Task description:
Stop after the line with "A: The trapping energy is 0.00 eV."; until then, please copy every line of the records word for word from the first.

START Material to process

DFT results

We ran r2SCAN+rVV10 on GaAs(110) covered by InGaAs2(100) [zincblende (110)] and found that its W_sep is 1.63 J m⁻², its shortest nearest-neighbour distance across the interface is 2.43 Å and its interface dipole barrier is 0.0687 eV.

First-principles data

Q: What does DFT (r2SCAN) give for a self-trapped hole in Be2SeS in I-42d (remark: no self-trapped carrier was found)?
A: The trapping energy is 0.00 eV.

Q: What does r²SCAN with HSE06 band edges give for a V_F center in LiAsF₆ in R-3 (in the growth environment that most promotes this defect)?
A: The formation energy with Fermi level at valence band top (charge +1) is -3.14 eV, the formation energy with Fermi level at valence band top (charge 0) is 1.56 eV and the formation energy with Fermi level at valence band top (charge -1) is 7.34 eV.

Q: What does r²SCAN with HSE06 band edges give for interstitial H in Y3CuGeSe7 in P63 (in the growth that favours it most)?
A: The formation energy with Fermi level at valence band top (charge +1) is 0.90 eV, the formation energy with Fermi level at valence band top (charge 0) is 2.52 eV and the formation energy with Fermi level at valence band top (charge -1) is 3.09 eV.

Q: What does DFT (r2SCAN) give for the (0001) surface of ScTa4C5 in R-3m (ending in half a plane of Sc over C)?
A: The surface energy is 3.43 J/m².

Task: estimate the r²SCAN+rVV10 with HSE06 band edges result for a Nb_V center in orthorhombic V₂O₅ in Pmmn (remark: further charges may be stable).
Answer: unpaired electrons (charge +3) 1 and unpaired electrons (charge 0) 0.00

Q: What does r²SCAN+rVV10 give for the (20-1) facet of Sn₂O₃ in C2/m (outermost layer Sn, subsurface O)?
A: The cleavage energy is 23.2 meV/Å² and the tensile surface stress averaged over directions is 0.0 N/m.

Q: What does r²SCAN with HSE06 band edges give for a C_N center in MgGa₂SiN₄ in I-42m?
A: The unpaired electrons (charge +2) is 1, the unpaired electrons (charge +1) is 0.00, the unpaired electrons (charge 0) is 1 and the unpaired electrons (charge -1) is 0.00.

Q: What does DFT (r2SCAN) give for a randomly substituted solid solution of (In₀.₃₇₅Gd₀.₆₂₅)₂O₃ in Ia-3?
A: The mean sizes of spin moments in atomic spheres (Gd) is 6.84 μB.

Simulation summary

When LiRuO<sub>2</sub> (space group Fd-3m, #227) is calculated with SCAN, the ρ is 6.36 g/cm^3 and the N(E<sub>F</sub>) is 0.24 per eV per atom.
We ran r²SCAN on Ba<sub>2</sub>Ni<sub>2</sub>Cu (space group R-3m, #166) and found that its ρ is 5.29 g/cm^3, its energy relative to competing phases is 5 meV per atom and its N(E<sub>F</sub>) is 0.58 per eV per atom.
When Sc<sub>3</sub>HfN<sub>4</sub> (space group I4/mmm, #139) is calculated with r²SCAN, the ρ is 6.74 g/cm^3, the energy relative to competing phases is -5 meV per atom, the cohesive energy (E<sub>coh</sub>) is 6.88 eV atom⁻¹ and the N(E<sub>F</sub>) is 0.15 per eV per atom.
We ran r²SCAN on Ba4Bi2Cd2O10(O2) (space group Cm) and found that its ρ is 7.00 g/cm^3, its energy relative to competing phases is 51 meV per atom and its cohesive energy (E<sub>coh</sub>) is 4.29 eV atom⁻¹.
We ran r2SCAN+rVV10 on Hg<sub>2</sub>TeF<sub>5</sub> (space group Cm, #8) and found that its ρ is 7.18 g/cm^3, its energy relative to competing phases is 21 meV per atom, its cohesive energy (E<sub>coh</sub>) is 2.78 eV atom⁻¹ and its N(E<sub>F</sub>) is 0.03 per eV per atom.
When Sr2VMoO6 (space group Fm-3m) is calculated with r²SCAN, the ρ is 5.77 g/cm^3, the energy relative to competing phases is -5 meV per atom, the cohesive energy (E<sub>coh</sub>) is 5.96 eV atom⁻¹ and the N(E<sub>F</sub>) is 0.14 per eV per atom.
When Pd<sub>3</sub>Sb<sub>2</sub>Te<sub>2</sub> (space group R-3m, #166) is calculated with rev-vdW-DF2, the ρ is 8.28 g/cm^3, the energy relative to competing phases is 29 meV per atom and the N(E<sub>F</sub>) is 0.53 per eV per atom.
We ran r2SCAN+U on Cu<sub>2</sub>PdO<sub>3</sub> (space group C2/c, #15) and found that its ρ is 6.86 g/cm^3 and its energy relative to competing phases is 2 meV per atom.
We ran r²SCAN on MgNi2Ga (space group P63/mmc) (no spin) and found that its ρ is 6.37 g/cm^3, its cohesive energy (E<sub>coh</sub>) is 3.73 eV atom⁻¹ and its N(E<sub>F</sub>) is 0.514 per eV per atom.
We ran r²SCAN on GaSiCN (space group I2<sub>1</sub>2<sub>1</sub>2<sub>1</sub>, #24) and found that its ρ is 4.79 g/cm^3 and its cohesive energy (E<sub>coh</sub>) is 5.47 eV atom⁻¹.
We ran r²SCAN on Sc<sub>3</sub>Os<sub>3</sub>Ge<sub>2</sub>B (space group P-62m, #189) and found that its ρ is 10.74 g/cm^3, its energy relative to competing phases is -43 meV per atom, its cohesive energy (E<sub>coh</sub>) is 6.33 eV atom⁻¹ and its N(E<sub>F</sub>) is 0.27 per eV per atom.
We ran r²SCAN on Pb<sub>3</sub>MgSe<sub>2</sub>S<sub>2</sub> (space group I4/mmm, #139) and found that its ρ is 6.88 g/cm^3, its energy relative to competing phases is 116 meV per atom and its cohesive energy (E<sub>coh</sub>) is 3.45 eV atom⁻¹.
We ran r²SCAN on Bi<sub>6</sub>SeO<sub>12</sub> (space group R-3, #148) and found that its ρ is 8.81 g/cm^3, its energy relative to competing phases is 103 meV per atom and its cohesive energy (E<sub>coh</sub>) is 3.77 eV atom⁻¹.
We ran r2SCAN+rVV10 on Ag3TaSe4 (space group P-43m) and found that its ρ is 5.85 g/cm^3, its energy relative to competing phases is 11 meV per atom and its cohesive energy (E<sub>coh</sub>) is 4.01 eV atom⁻¹.
When BeAlAsPo (space group R3m, #160) is calculated with r2SCAN+rVV10, the ρ is 5.57 g/cm^3, the energy relative to competing phases is 17 meV per atom and the cohesive energy (E<sub>coh</sub>) is 3.63 eV atom⁻¹.
When RbMoSbO<sub>6</sub> (space group Ima2, #46) is calculated with r²SCAN, the ρ is 4.81 g/cm^3, the energy relative to competing phases is -22 meV per atom and the cohesive energy (E<sub>coh</sub>) is 4.85 eV atom⁻¹.
We ran r²SCAN on NiBeSi (space group P42/mmc) and found that its ρ is 4.48 g/cm^3, its cohesive energy (E<sub>coh</sub>) is 4.59 eV atom⁻¹ and its N(E<sub>F</sub>) is 0.375 per eV per atom.
When Ti2NbCN2 (space group R3m) is calculated with r²SCAN, the ρ is 6.29 g/cm^3, the energy relative to competing phases is 35 meV per atom, the cohesive energy (E<sub>coh</sub>) is 6.97 eV atom⁻¹ and the N(E<sub>F</sub>) is 0.30 per eV per atom.
When Lu<sub>3</sub>O<sub>4</sub>F (space group C2/c, #15) is calculated with r²SCAN, the ρ is 9.13 g/cm^3, the energy relative to competing phases is 189 meV per atom and the cohesive energy (E<sub>coh</sub>) is 6.93 eV atom⁻¹.
When TlPbCo<sub>2</sub>GeO<sub>4</sub>(PO<sub>4</sub>) (space group P2<sub>1</sub>, #4) is calculated with r2SCAN+U, the ρ is 5.93 g/cm^3.
We ran r²SCAN on ErBiO<sub>4</sub> (space group P2/c, #13) and found that its ρ is 9.51 g/cm^3 and its energy relative to competing phases is -11 meV per atom.
When SrSiTeO<sub>6</sub> (space group P312, #149) is calculated with r²SCAN, the ρ is 4.89 g/cm^3, the energy relative to competing phases is 7 meV per atom and the cohesive energy (E<sub>coh</sub>) is 5.16 eV atom⁻¹.
We ran r²SCAN on MnIrAl<sub>4</sub> (space group Pmmm, #47) and found that its ρ is 7.06 g/cm^3, its energy relative to competing phases is 76 meV per atom, its cohesive energy (E<sub>coh</sub>) is 4.65 eV atom⁻¹ and its N(E<sub>F</sub>) is 0.32 per eV per atom.
We ran r2SCAN+rVV10 on copper indium telluride (CuInTe<sub>2</sub>) (space group I-42d, #122) and found that its ρ is 6.04 g/cm^3, its energy relative to competing phases is -27 meV per atom and its cohesive energy (E<sub>coh</sub>) is 3.28 eV atom⁻¹. Experiment gives it a density of 6.1 g/cm³ (chalcopyrite) and a cohesive energy of 2.78 eV per atom (heat of atomization).
When Ho<sub>2</sub>CuGe<sub>3</sub> (space group P3m1, #156) is calculated with r²SCAN, the ρ is 8.58 g/cm^3, the energy relative to competing phases is 97 meV per atom and the N(E<sub>F</sub>) is 0.31 per eV per atom.
When Nb17V6Tc8O16 (space group P4/mmm) is calculated with r²SCAN, the ρ is 8.02 g/cm^3, the energy relative to competing phases is 36 meV per atom, the cohesive energy (E<sub>coh</sub>) is 6.59 eV atom⁻¹ and the N(E<sub>F</sub>) is 0.39 per eV per atom.
When gallium vanadate (GaVO<sub>4</sub>) (space group P2<sub>1</sub>2<sub>1</sub>2<sub>1</sub>, #19) is calculated with r²SCAN, the ρ is 3.02 g/cm^3, the energy relative to competing phases is 36 meV per atom and the cohesive energy (E<sub>coh</sub>) is 5.44 eV atom⁻¹.
We ran r2SCAN+D4 on ThPo<sub>5</sub> (space group Cmcm, #63) and found that its ρ is 8.40 g/cm^3, its energy relative to competing phases is 40 meV per atom and its N(E<sub>F</sub>) is 0.04 per eV per atom.
We ran r2SCAN+rVV10 on ordered Mg<sub>0.5</sub>Hg<sub>0.5</sub>SnAs<sub>2</sub> (space group I-4, #82) and found that its ρ is 5.71 g/cm^3, its energy relative to competing phases is 13 meV per atom and its cohesive energy (E<sub>coh</sub>) is 2.93 eV atom⁻¹.
When CaCuOI<sub>2</sub> (space group C2/m, #12) (spin-restricted) is calculated with r2SCAN+rVV10, the ρ is 4.77 g/cm^3 and the cohesive energy (E<sub>coh</sub>) is 3.65 eV atom⁻¹.
When Pb<sub>2</sub>MgS<sub>3</sub> (space group P4/mmm, #123) is calculated with r2SCAN+rVV10, the ρ is 6.21 g/cm^3 and the cohesive energy (E<sub>coh</sub>) is 3.77 eV atom⁻¹.
We ran HSE06 on ZnGe<sub>3</sub>As<sub>2</sub> (space group I-4m2, #119) and found that its ρ is 5.24 g/cm^3 and its energy relative to competing phases is 28 meV per atom.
First-principles data

| Crystal | Case | Method | Remark | Result |
|---|---|---|---|---|
| hydroxylated m-HfO2(-111) with singly coordinated and bridging OH at 2.3 and 2.3 per nm² respectively, after HF adsorption of 1.5 per nm² | 1.31 nm² cell | r2SCAN+rVV10 | - | mean Bader charge (added H bonded to 1 O) 0.63 e; mean H-O bond length (added H bonded to 1 O) 0.999 Å |
| reorganized amorphous Al2O3 surface with fluorine after HF adsorption to a coverage of 1.8 nm⁻² | 1.11 nm² cell | r2SCAN+rVV10 | a rebuilt layer, which a real surface needn't reach; one patch of a glass that a learned potential made | mean Bader charge (added F bonded to 2 Al, with at least one of those over 0.6 Å above it) -0.92 e; mean F-Al bond length (added F bonded to 2 Al, with at least one of those over 0.6 Å above it) 1.867 Å |
| initially bare monoclinic ZrO2(-111), after adsorbing 5.3 HF per nm² | 1.33 nm² cell | r2SCAN+rVV10 | a rebuilt layer, which a real surface needn't reach | mean Bader charge (added F bonded to 2 Zr) -0.77 e; mean F-Zr bond length (added F bonded to 2 Zr) 2.193 Å |
| reconstructed clean β-Si3N4(0001) surface after replacement of 4.0 N atoms per nm² with 3 Cl each | 1.50 nm² cell | r2SCAN+rVV10 | a rebuilt layer, which a real surface needn't reach | mean Bader charge (added Cl bonded to 1 Si) -0.77 e; mean Cl-Si bond length (added Cl bonded to 1 Si) 2.030 Å |
| La2O3 (0001) facet (hexagonal phase, hydroxylated with OH, rearranged) with Br in place of OH at an areal density of 7.5 nm⁻² | 1.20 nm² cell | r2SCAN+rVV10 | a rebuilt layer, which a real surface needn't reach | mean Bader charge (added Br bonded to 3 La) -0.78 e; mean Br-La bond length (added Br bonded to 3 La) 3.267 Å |
| initially bare rutile SnO2(110), after replacing 7.0 O per nm² by 2 Cl each | 1.29 nm² cell | r2SCAN+rVV10 | a rebuilt layer, which a real surface needn't reach; sensitive to the slab's thickness | mean Bader charge (added Cl bonded to 1 Sn) -0.54 e; mean Cl-Sn bond length (added Cl bonded to 1 Sn) 2.333 Å |
| initially clean wurtzite ZnO(10-10) surface after adsorption of 3.0 HBr molecules per nm² | 1.34 nm² cell | r2SCAN+rVV10 | - | mean Bader charge (added H bonded to 1 O) 0.59 e; mean H-O bond length (added H bonded to 1 O) 0.969 Å |
| Ru(0001), with a quarter layer of O in hcp hollows (2×2), after adsorbing 23.8 F per nm² | 1.01 nm² cell | r2SCAN+rVV10 | a rebuilt layer, which a real surface needn't reach | mean Bader charge (added F bonded to 2 Ru, with at least one of those over 0.6 Å above it) -0.63 e; mean F-Ru bond length (added F bonded to 2 Ru, with at least one of those over 0.6 Å above it) 2.026 Å |
| initially bare NiAl(110), after adsorbing 8.7 F per nm² | 0.92 nm² cell | r2SCAN+rVV10 | a rebuilt layer, which a real surface needn't reach | mean Bader charge (added F bonded to 2 Al) -0.95 e; mean F-Al bond length (added F bonded to 2 Al) 1.838 Å |
| initially unpassivated TiN(100) with chlorine adsorbed to an areal density of 11.2 atoms/nm² | 0.71 nm² cell | r2SCAN+rVV10 | a rebuilt layer, which a real surface needn't reach | mean Bader charge (added Cl bonded to 2 Ti) -0.57 e; mean Cl-Ti bond length (added Cl bonded to 2 Ti) 2.368 Å |
| initially bare bixbyite In2O3(111), after replacing 6.8 O per nm² by S | 1.78 nm² cell | r2SCAN+rVV10 | - | mean Bader charge (added S bonded to 3 In) -0.88 e; mean S-In bond length (added S bonded to 3 In) 2.492 Å |
| initially bare NiSi(010), in the setting Pnma, whose b is the shortest axis, after adsorbing 21.3 H per nm² | 1.13 nm² cell | r2SCAN+rVV10 | a rebuilt layer, which a real surface needn't reach; the starting surface has a lower form | mean Bader charge (added H bonded to 1 Si) -0.67 e; mean H-Si bond length (added H bonded to 1 Si) 1.485 Å |
| 4H-SiC(0001), with one H on each top Si atom, after adsorbing 3.1 HCl per nm² | 0.98 nm² cell | r2SCAN+rVV10 | a rebuilt layer, which a real surface needn't reach; on the hexagonally stacked one of this polytype's two terraces | mean Bader charge (added H bonded to 1 Si) -0.70 e; mean H-Si bond length (added H bonded to 1 Si) 1.473 Å |
| initially adsorbate-free anatase TiO2(101) with 7.8 × 10¹⁴ O atoms/cm² replaced, 2 Cl for each O | 1.16 nm² cell | r2SCAN+rVV10 | a rebuilt layer, which a real surface needn't reach | mean Bader charge (added Cl bonded to 1 Ti) -0.47 e; mean Cl-Ti bond length (added Cl bonded to 1 Ti) 2.190 Å |
| Si(100)-(2×1), with one H on each dimer atom, after adsorbing 0.8 HF per nm² | 1.18 nm² cell | r2SCAN+rVV10 | a rebuilt layer, which a real surface needn't reach | mean Bader charge (added H bonded to 1 Si) -0.67 e; mean H-Si bond length (added H bonded to 1 Si) 1.493 Å |
| S-covered Al(111) at a coverage of 14.5 S atoms/nm², starting from the clean surface | 0.83 nm² cell | r2SCAN+rVV10 | a rebuilt layer, which a real surface needn't reach | mean Bader charge (added S bonded to 3 Al) -1.59 e; mean S-Al bond length (added S bonded to 3 Al) 2.344 Å |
Calculated properties

With DFT-PBE, we obtain for TmFe2Al6Ge3 (P6/mmm, no. 191) a volume per atom of 16.9 A^3/atom. With DFT-PBEsol, we obtain for Ge4Si7C (P3m1, no. 156) a C44 of 53.34 GPa, a Poisson's ratio (Hill) of 0.247, an empirically estimated Vickers hardness of 8.255 GPa, a longitudinal wave speed cL in a polycrystal of 6.733 km/s, an isotropic aggregate VS of 3.902 km/s and a θD from elastic constants of 481.2 K. With rVV10, we obtain for Ni3Fe (I4/mmm, no. 139) a N(E) within ~0.2 eV of EF of 0.999 states/eV per atom, a mean carrier speed at the Fermi energy of 2.365 10⁵ m/s, a spin polarization P close to the Fermi level of -66.31 % and a maximum local spin moment of 2.711 Bohr magnetons. Measurements on Ni3Fe (Pm-3m) find an ordered moment of 3 μB (for Fe, ordered alloy, approximate value, neutron scattering). With DFT-PBEsol, we obtain for BaAuZn2Ga (I4mm, no. 107) a C33 of 85.50 GPa, a C44 of 24.04 GPa, a Poisson's ratio (Hill) of 0.384, a longitudinal wave speed cL in a polycrystal of 3.188 km/s, an isotropic aggregate VS of 1.384 km/s and a θD from elastic constants of 167.3 K. Calculations on WSe2 (P-6m2, no. 187) (at p = 8 GPa) with rev-vdW-DF2 yield an average electron effective mass of 0.44 mₑ. With PET-OMat-S (machine-learned potential), we obtain for Pd3Pt3Ge8 (P2/m, no. 10) a ΔHf of -0.34 eV per atom. With DFT-r2SCAN, we obtain for MgNb2B6 (P6/mmm) a volume per atom of 9.2 A^3/atom. Calculations on BaPdP2 (Cmcm) with vdW-DF-cx yield a calculated energy gap of 0.00 eV. With SevenNet-l3i5 (machine-learned potential), we obtain for rock salt CdO a θD from elastic constants of 325.7 K. Measurements on CdO (Fm-3m) find a Debye temperature of 255 K (NaCl type, 298 K, diffraction, X-ray Debye-Waller factors). With DFT-PBEsol, we obtain for Pb4Cd2TeSSe4 (C2, no. 5) (+0.8% equibiaxial strain in (100)) a volume per atom of 27.0 A^3/atom. With HSE03, we obtain for Ti2Co (I4/mmm, no. 139) (uniaxial [110] strain of +2.4%, laterally clamped) a calculated energy gap of 0.00 eV. In the lab, unstrained Ti2Co (Fd-3m) shows a band gap of 0 eV (a metal, no gap). Calculations on Ta2MoO8 (Cmm2) (+4.5% shear strain between [010] and [001]) with DFT-r2SCAN (remark: doubtful: the cells may differ in a second way, such as a distortion that only some of them made, so their differences needn't come from the stated change) yield a mean nearest-neighbour (NN) spacing of 1.868 Å. Calculations on Mg2Cd2HgTe5 (Cm, no. 8) (+2% equibiaxial strain in (001)) with DFT-PBEsol yield a volume per atom of 34.5 A^3/atom. With MACE-MPA-0 (machine-learned potential), we obtain for CoCuAl2 (Imm2) a GH of 65.83 GPa, a VRH-averaged elastic modulus E of 168.6 GPa, a Poisson's ratio (Hill) of 0.280, a longitudinal wave speed cL in a polycrystal of 6.126 km/s, an isotropic aggregate VS of 3.385 km/s and a θD from elastic constants of 480.7 K. Calculations on NiPdIn2 (Pmm2) (+0.5% biaxial strain in the (001) plane) with DFT-HSE06 yield a volume per atom of 16.4 A^3/atom. With DFT-PBEsol, we obtain for Ba2AlNbO6 (Fm-3m, no. 225) (biaxially strained by +2% in the (111) plane, cell otherwise fixed) a ΔE vs. the undeformed cell of 12.09 meV atom⁻¹ and a mean biaxial stress (tension positive) of 7.834 GPa. Calculations on MgScAlTe4 (I-4) (-0.5% uniaxial strain along [110]) with DFT-HSE06 yield a volume per atom of 34.7 A^3/atom. With HSE06@PBE, we obtain for CdSn3O4 (P4mm, no. 99) a calculated energy gap of 0.88 eV. Calculations on ScCa2TaO6 (Fm-3m, no. 225) with DFT (LDA) (remark: doubtful: it includes the strain energy of another functional's geometry) yield a ΔHf of -3.43 eV per atom. With DFT-HSE06, we obtain for Al2B2P3Sb (R3m, no. 160) a calculated energy gap of 1.23 eV. Calculations on NiAg2CuIn2 (P3m1) (-1.5% biaxial strain in the (0001) plane) with DFT-PBEsol yield a volume per atom of 15.8 A^3/atom. Calculations on Al4As3Sb (I212121) with r2SCAN+rVV10 (remark: doubtful: it includes the strain energy of another functional's geometry) yield a ΔHf of -0.49 eV per atom. Calculations on Cr5B3 (I4/mcm, no. 140) (+1.5% equibiaxial strain in (001)) with DFT-HSE06 yield a volume per atom of 9.0 A^3/atom. Experiment gives unstrained Cr5B3 (I4/mcm) a volume of 9.18 Å³/atom (diffraction). Calculations on Zr2Nb2Ge3 (C2/m, no. 12) with DFT-PBEsol yield a volume per atom of 18.0 A^3/atom.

END Material to process

Response box:
DFT results

We ran r2SCAN+rVV10 on GaAs(110) covered by InGaAs2(100) [zincblende (110)] and found that its W_sep is 1.63 J m⁻², its shortest nearest-neighbour distance across the interface is 2.43 Å and its interface dipole barrier is 0.0687 eV.

First-principles data

Q: What does DFT (r2SCAN) give for a self-trapped hole in Be2SeS in I-42d (remark: no self-trapped carrier was found)?
A: The trapping energy is 0.00 eV.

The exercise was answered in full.